Uzbekistan, which once sought to salvage its international reputation by liberalizing freedom of expression, has increasingly shifted toward tightening control over public discourse, monitoring and punishing citizen journalists deemed critical of the government. President Mirziyoyev’s early promises of openness now ring hollow, as ongoing arrests underscore the risks faced by those exercising their right to freedom of expression.
On November 20, 2025, the Kuyichirchik District Criminal Court in the Tashkent region convicted local blogger Davran Mamirjanov of the criminal offence of publicly insulting the president online. A father of four with no prior criminal record, Mamirjanov was sentenced to three and a half years in prison. His conviction stemmed from one video he posted on his YouTube channel (video no longer accessible), allegedly containing insulting remarks, as well as several audio, photo, and video files he had downloaded and privately sent to a friend, explicitly asking that they not be shared further.
34-year-old Mamirjanov was arrested on October 2, 2025, “as a result of operational measures carried out jointly by police and national security services.” Ten days later, he was charged under Article 158-3 of the Criminal Code (Public insult or defamation of the President using the internet) which carries a maximum sentence of five years’ imprisonment.
The legal provisions underpinning his conviction were introduced in Uzbekistan in 2021 and have since been actively used against social media users. In practice, the law is applied not only to publicly accessible online content but also to private communications, including files shared with a single recipient via messaging apps such as Telegram or WhatsApp.
According to the court decision obtained by Uzbek Forum for Human Rights, Mamirjanov “posted video materials on his YouTube channel ‘Xalq Gapirsin’ (‘Let the People Speak’) in April 2025, discrediting and insulting the President of Uzbekistan,” and also stored “insulting video and audio materials downloaded from the ‘Eltuz’ and ‘Ozodlik’ channels” on his phone.
The court ruling relied on forensic “political-linguistic” analysis without specifying the name of the institution or names of those responsible. This analysis concluded that a video address to the president contained “elements of discreditation and insult,” citing phrases such as: “Our President constantly speaks of ‘justice, justice’… but where is justice in Uzbekistan?” The same video, though not explicitly addressed to any individual, reportedly included the words “dishonest” and “stupid,” and was thus deemed “insulting” and “demeaning”. It is now impossible to assess the context in which these statements were made as the video and other materials referenced in the ruling are no longer accessible online.
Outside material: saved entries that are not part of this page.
Simulation summary

| Formula | Space group | Theory | Remark | Formation energy from the elements [eV per atom] |
|---|---|---|---|---|
| NiAs-type CrSe | P63/mmc | RPA@PBEsol | not the ground state; doubtful: it includes the strain energy of another functional's geometry | -0.5 |
| Al2STeSe | Cc | r2SCAN | - | -0.9 |
| Ba4CuAuO4Cl2 | C2/m | HSE06 | - | -2.2 |
| MgCu2SiTe4 | I-42m | optB88-vdW | - | -0.2 |
| InAl4N5 | I-4 | PBEsol | - | -1.2 |
| CaLuS2 | R-3m | PBEsol | - | -2.1 |
| Ag2Bi2SeTe3 | C2/m | mBEEF | doubtful: it includes the strain energy of another functional's geometry | -0.1 |
| Mg2LaZnP3 | P63/mmc | r2SCAN | - | -1.0 |
| Zr3V3Au2 | R32 | HSE06 | - | -0.1 |
| Zr3PbO8 | P-43m | LDA | - | -3.2 |
| HfTi2Au | P4/mmm | PBEsol | - | -0.2 |
| CaZnO2 | P-4m2 | PBEsol | - | -2.1 |
| Ba2ZnF6 | P-3m1 | SevenNet-0+D3(BJ) (machine-learned potential) | - | -3.4 |
| BeZn3S4 | I-42m | PBEsol | - | -0.9 |
| TiZnIn2 | P4/mmm | PET-OMAD-S (machine-learned potential) | - | -0.2 |
| GaBP2 | P-4m2 | PET-OMat-S (machine-learned potential) | - | -0.2 |
| WMoIrCu | Pmmm | SevenNet-l3i5 (machine-learned potential) | - | 0.0 |
| Y4Co4InGa | C2/m | r2SCAN | - | -0.3 |
| Mg2CuN2 | C2/m | LDA | doubtful: it includes the strain energy of another functional's geometry | -0.4 |
| AuNiSb2 | P-3m1 | PBEsol | - | -0.2 |
| ScZnGaSi | Pmmm | HSE06 | doubtful: it includes the strain energy of another functional's geometry | -0.4 |
| CdIn4P4S | R3m | PBEsol | - | -0.3 |
| CaSi3Ge | Fmm2 | HSE06 | doubtful: it includes the strain energy of another functional's geometry | 0.0 |
| MgHf2Au3 | P4/mmm | mBEEF | - | -0.6 |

Computed values

With HSE06+D3(BJ), we obtain for Se-site Te (Te_Se) in Sn3NbS7Se [P3m1] (on 1 of 4 sublattice sites) a D(E) averaged from about 0.4 eV below to about 0.4 eV above EF of 0.146 states/eV per atom.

(101) surface of tetragonal (P42/nmc) HfO2, indexed on the primitive cell, with water at a chemical potential of -1.5 eV from a free molecule's energy at 0 K, lowest termination found by r²SCAN+rVV10 (remark: this method missed its lab check) -> surface energy 1.42 J/m²
the (201) surface of antipolar orthorhombic (Pbca) Hf0.5Zr0.5O2, long axis a, with water at a chemical potential of -1.5 eV from a free molecule's energy at 0 K, lowest termination found by r²SCAN+rVV10 (remark: not checked against measurements) -> surface energy 1.88 J/m², water coverage 0 H2O per nm²
the (111) surface of monoclinic (P21/c) ZrO2, with water at a chemical potential of -1.5 eV from a free molecule's energy at 0 K, lowest termination found by r²SCAN+rVV10 (remark: this method missed its lab check) -> surface energy 1.44 J/m²
the (100) surface of θ (C2/m) Al2O3, with water at a chemical potential of -1.5 eV from a free molecule's energy at 0 K, lowest termination found by r²SCAN+rVV10 (remark: not checked against measurements) -> surface energy 1.00 J/m², water coverage 0 H2O per nm²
Calculated properties

domeykite (tricopper arsenide), (211) facet by PBEsol → surface formation energy 1.12 J m-2
Y5Ru2 (C2/c), (100) surface by r2SCAN → surface formation energy 1.10 J m-2
Y2HfN3 (P-3m1), (10-13) surface by r2SCAN → surface formation energy 1.62 J m-2
PtBrCl(11$\bar{2}$3) (R$\bar{3}$m) by r²SCAN+rVV10 → surface formation energy 0.16 J m-2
First-principles data

With r²SCAN+rVV10, we obtain for Ge1 Pd3 [I4/mcm, No. 140] a shear modulus G of 52 GPa and a Young's modulus (Y) of 142 GPa. With r²SCAN+rVV10, we obtain for Be4 Cs1 P3 [P4/mmm, No. 123] a shear modulus G of 47 GPa and a Young's modulus (Y) of 111 GPa. Calculations on Ca3Al2O6 [R-3] with r²SCAN+rVV10 yield a shear modulus G of 55 GPa and a Young's modulus (Y) of 143 GPa. In the lab, Ca3Al2O6 (Pa-3) shows a Young's modulus of 145 GPa. With r²SCAN+rVV10, we obtain for In1 Te1 Tl1 [P21/c, No. 14] a shear modulus G of 15 GPa and a Young's modulus (Y) of 37 GPa. With r²SCAN+rVV10, we obtain for Al2 As1 Cu1 Se2 [I-4m2, No. 119] a shear modulus G of 34 GPa and a Young's modulus (Y) of 89 GPa. Calculations on Mn3 Pt5 [Cmmm, No. 65] with DFT-r2SCAN yield a shear modulus G of 90 GPa and a Young's modulus (Y) of 236 GPa. Calculations on Al4 Sr3 Zn1 [P63mc, No. 186] with DFT-r2SCAN yield a shear modulus G of 27 GPa and a Young's modulus (Y) of 67 GPa. Calculations on As1 Mg2 N3 [Cmc21, No. 36] with DFT-r2SCAN yield a shear modulus G of 77 GPa and a Young's modulus (Y) of 196 GPa. With r²SCAN+rVV10, we obtain for S1 Se1 Sn2 [P21/m, No. 11] a shear modulus G of 20 GPa and a Young's modulus (Y) of 51 GPa. Calculations on Ag1 Al3 Ca3 Ge2 [P-62m, No. 189] with DFT-r2SCAN yield a shear modulus G of 52 GPa and a Young's modulus (Y) of 123 GPa. With r²SCAN+rVV10, we obtain for Ce1 Cu1 Rb1 Se3 [Cmcm, No. 63] a shear modulus G of 19 GPa and a Young's modulus (Y) of 48 GPa. Calculations on AuInSe2 [Cc] with DFT-r2SCAN yield a shear modulus G of 9 GPa and a Young's modulus (Y) of 24 GPa.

crystal, space group, method, result, experimental value
monoclinic Li2Se3Sn, Cc, r2SCAN+rVV10, V/N 25 Å³/atom, "volume = 25.08 Å³/atom (173 K, diffraction)"
YScH4, P4/mmm, DFT-r2SCAN, V/N 10 Å³/atom, -
rhombohedral B2CaMg2Ni7, R-3m, DFT-r2SCAN, V/N 12 Å³/atom, -
triclinic iron oxyhydroxide, P1, DFT-r2SCAN, signed distance to the hull of all other phases (positive above) 79 meV atom⁻¹, -
triclinic sodium oxalate, P-1, DFT-HSE06, low-frequency dielectric constant 5, -
tetragonal Br4Cs2Mo, P4/mmm, r2SCAN+rVV10, V/N 36 Å³/atom, -
triclinic BrCl5Cu, P-1, r2SCAN+rVV10, heat of formation -0.4 eV atom⁻¹, -
rhombohedral NiO6PoRa2, R-3m, r2SCAN+U, mass density 8.78 g/cc; signed distance to the hull of all other phases (positive above) -3 meV atom⁻¹, -
Gd3CNF2, P-3m1, r2SCAN+rVV10, V/N 16 Å³/atom, -
LuAsTe, P4/nmm, DFT-r2SCAN, heat of formation -1.2 eV atom⁻¹, -
Mg(NH2)Br, C2221, DFT-HSE06, calculated minimum direct band gap 5.40 eV, -
Mn2OSe, I-42d, DFT-r2SCAN, net magnetization 0.0 μB/atom, -
cubic actinium nitride, Fm-3m, optB88-vdW, mass density 9.46 g/cc; density of states at the Fermi energy 0.11 per eV per atom, -
red mercuric iodide, -, vdW-DF3-opt2, V/N 40 Å³/atom, volume = 39.46 Å³/atom (diffraction)
Sr2Cr(BO3)2, C2/m, r2SCAN+rVV10, incompressibility 87 GPa, -
SrBi2O4, C2/m, r2SCAN+rVV10, heat of formation -1.9 eV atom⁻¹, -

{"formula": "monoclinic Ga₂SnO₃", "sg": "P2/m, #10", "xc": "r²SCAN+rVV10", "mean atomic volume [Å^3/atom]": 13.4}
{"formula": "tetragonal gallium orthotantalate", "sg": "I4₁/a, #88", "xc": "DFT (PBEsol)", "mean atomic volume [Å^3/atom]": 9.9}
{"formula": "Ca3O2", "sg": "Cmcm", "xc": "r2SCAN meta-GGA", "mean atomic volume [Å^3/atom]": 20.2}
{"formula": "monoclinic MnSc₂HfSe₆", "sg": "C2/m, #12", "xc": "r²SCAN+rVV10", "mean atomic volume [Å^3/atom]": 23.6}
{"formula": "cubic Th₂SbTe", "sg": "Fm3̄m, #225", "xc": "r²SCAN+rVV10", "mean atomic volume [Å^3/atom]": 28.4}
{"formula": "Y3MnO6", "sg": "P2/c", "xc": "r²SCAN+U", "mean atomic volume [Å^3/atom]": 13.1}
{"formula": "BaGa2GeSe6", "sg": "P32", "case": "no spin", "xc": "r2SCAN meta-GGA", "mean atomic volume [Å^3/atom]": 27.4}
{"formula": "tetragonal MgTa₂Mn", "sg": "P4/mmm, #123", "xc": "r2SCAN meta-GGA", "mean atomic volume [Å^3/atom]": 17.6}
{"formula": "cubic Sr₂FeRuO₆", "sg": "Fm3̄m, #225", "xc": "r2SCAN meta-GGA", "mean atomic volume [Å^3/atom]": 12.1}
{"formula": "triclinic Cu₅Te₂F", "sg": "P1̄, #2", "xc": "r²SCAN+rVV10", "mean atomic volume [Å^3/atom]": 17.4}
{"formula": "trigonal FeSeF₇", "sg": "P3̄m1, #164", "xc": "r²SCAN+U+rVV10", "mean atomic volume [Å^3/atom]": 14.9}
{"formula": "SrPtSe2", "sg": "C2/m", "xc": "r2SCAN meta-GGA", "mean atomic volume [Å^3/atom]": 26.5}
First-principles data

hexagonal tungsten monocarbide in P-6m2 by r2SCAN0 → shear modulus (isotropic average) 333 GPa, aggregate Young's modulus 797 GPa, ν_iso 0.197, elastic constant C11 812 GPa, elastic constant C12 260 GPa, elastic constant C13 178 GPa [measured: shear modulus 282 GPa (hexagonal), Young's modulus 700 GPa (hexagonal), Poisson's ratio 0.21 (ceramic), C11 720 GPa (single crystal, ultrasonic pulse-echo), C12 254 GPa (single crystal), C13 267 GPa (single crystal)]
Cr5B3 in I4/mcm by rVV10 → Cr spin magnetic moment ms 0.00 Bohr magnetons
chalcopyrite zinc tin diarsenide by r2SCAN+D3 → cell parameter a 5.832 Å, unit-cell parameter c 11.705 Å [measured: a = 5.851, c = 11.703 Å (experimental value quoted from earlier work)]
dipotassium magnesium dicarbonate in R-3m by HSE06+D3 → cell volume per atom 12 Å³ per atom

1. Se [C2/m, No. 12]: r²SCAN+rVV10 (remark: doubtful) density of states within about 0.2 eV of the Fermi level 0.121 states/eV per atom
2. Mn₄WVHf₂ [R3̄m, No. 166]: DFT-r2SCAN (remark: doubtful) density of states within about 0.2 eV of the Fermi level 0.438 states/eV per atom, spin polarisation near the Fermi level -57.43 %, largest spin moment on one atom 0.988 μB
3. VTiN₂ [Pmm2, No. 25], (010) plane strained biaxially by +2%, remaining dimensions unchanged: DFT-PBEsol density of states within about 0.2 eV of the Fermi level 0.827 states/eV per atom, mean Fermi velocity 2.030 10⁵ m/s, energy relative to the unstrained cell 16.51 meV/atom, mean in-plane stress, positive in tension 14.99 GPa
4. ordered Ta₀.₅Nb₀.₅P [C2/m, No. 12]: DFT (LDA) density of states within about 0.2 eV of the Fermi level 0.599 states/eV per atom
5. NaCl-type HfC: DFT-PBE density of states within about 0.2 eV of the Fermi level 0.140 states/eV per atom, shear modulus (Hill average) 184.1 GPa, Young's modulus (Hill average) 440.6 GPa, elastic constant C11 512.3 GPa, elastic constant C12 107.2 GPa, elastic constant C44 172.6 GPa [experiment: shear modulus = 179 GPa (ceramic, 298 K, self-bonded sintered compact), Young's modulus = 410 GPa (ceramic), C11 = 500 GPa (B1 NaCl, 298 K), C12 = 114 GPa (B1 NaCl, 298 K), C44 = 180 GPa]
6. ReWS₃Te [P3m1, No. 156]: DFT (LDA) density of states within about 0.2 eV of the Fermi level 0.365 states/eV per atom
7. Ga [I4̄3d, No. 220]: DFT-PBEsol density of states within about 0.2 eV of the Fermi level 0.402 states/eV per atom
8. Sn₂CuAuNi₄ [Amm2, No. 38], -1% axial strain in the [100] direction: DFT-PBE density of states within about 0.2 eV of the Fermi level 0.574 states/eV per atom
9. MnPtGa [P63/mmc], -1.6% biaxial strain in the (0001) plane: DFT-PBE density of states within about 0.2 eV of the Fermi level 0.527 states/eV per atom, spin polarisation near the Fermi level -36.92 %, largest spin moment on one atom 3.166 μB
10. WNbS₃Te [P3m1, No. 156], biaxially strained by +3% in the (0001) plane: DFT (LDA) density of states within about 0.2 eV of the Fermi level 0.758 states/eV per atom
11. TiW [Pm-3m]: DFT-PBE density of states within about 0.2 eV of the Fermi level 1.677 states/eV per atom, mean Fermi velocity 4.443 10⁵ m/s
12. Zr3Mo3Bi2 [R32], -1% biaxial strain in the (0001) plane: r²SCAN+SOC (remark: doubtful) density of states within about 0.2 eV of the Fermi level 0.504 states/eV per atom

DFT results

* CaMg2Pt (Cmcm): PBE density 5.12 g/cm³, energy above competing phases -12 meV/atom, cohesive energy 3.26 eV/atom, states at Fermi level 0.58 per eV per atom
* CdS2O7 (Pa-3), no spin: r2SCAN calculated band gap 4.66 eV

Much of the prosecution’s case was built not on materials Mamirjanov had produced or published himself, but on files already available on the internet which he shared privately with a friend via the messaging app Telegram. These included videos produced by other users, such as the exiled Uzbek former political prisoner Safar Bekjan. Some of these videos reportedly contained phrases such as: “An Indonesian is angry with Shavkat. Are you oppressing Muslims in Uzbekistan? Shame on you…” The prosecution characterized such statements as expressions of dissatisfaction with the head of state and as inherently insulting.
Additional material cited in the case included file titles and captions interpreted as insulting—such as “May you sink into the ground” (written in a comment under a photograph of the president), as well as video titles such as “Shavkat the Charlatan,” “Mirziyoyev Is About to Flee,” and “Is Rustam Inoyatov Dead?”. [Rustam Inoyatov, a powerful and controversial figure, headed Uzbekistan’s National Security Service until 2018, and rumors about his death have circulated in recent years – Ed.]
A friend who received Mamirjanov’s messages testified in court that he had been summoned by police on April 18, 2025, during which officers confiscated his phone and discovered the files. He further confirmed that Mamirjanov had explicitly asked him not to share the materials.
Mamirjanov testified that he launched his YouTube channel, Xalq Gapirsin, on May 1, 2024, publishing 52 videos before his arrest. With around 93,000 subscribers, the channel focused on everyday social and economic issues, featuring interviews and video appeals from citizens raising personal concerns or proposing improvements to their local communities.
The court ruling alleges that some of the shared materials, particularly from independent outlets such as Eltuz and Ozodlik, were insulting and “discrediting” to the president, but fails to identify the specific statements it deemed offensive.
Mamirjanov maintained that he had no malicious intent in sharing the files and that he had only wanted to discuss them with his friend. “I realized too late that my actions could be seen as insulting to the president,” he told the court, asking for leniency. Despite his admission and appeal, the judge handed down a harsh sentence.
Social media remains one of the last avenues for civil society voices in Uzbekistan, but the continued prosecution of citizen journalists and other internet users sends a chilling message: “Exercise your right to freedom of expression at your own risk.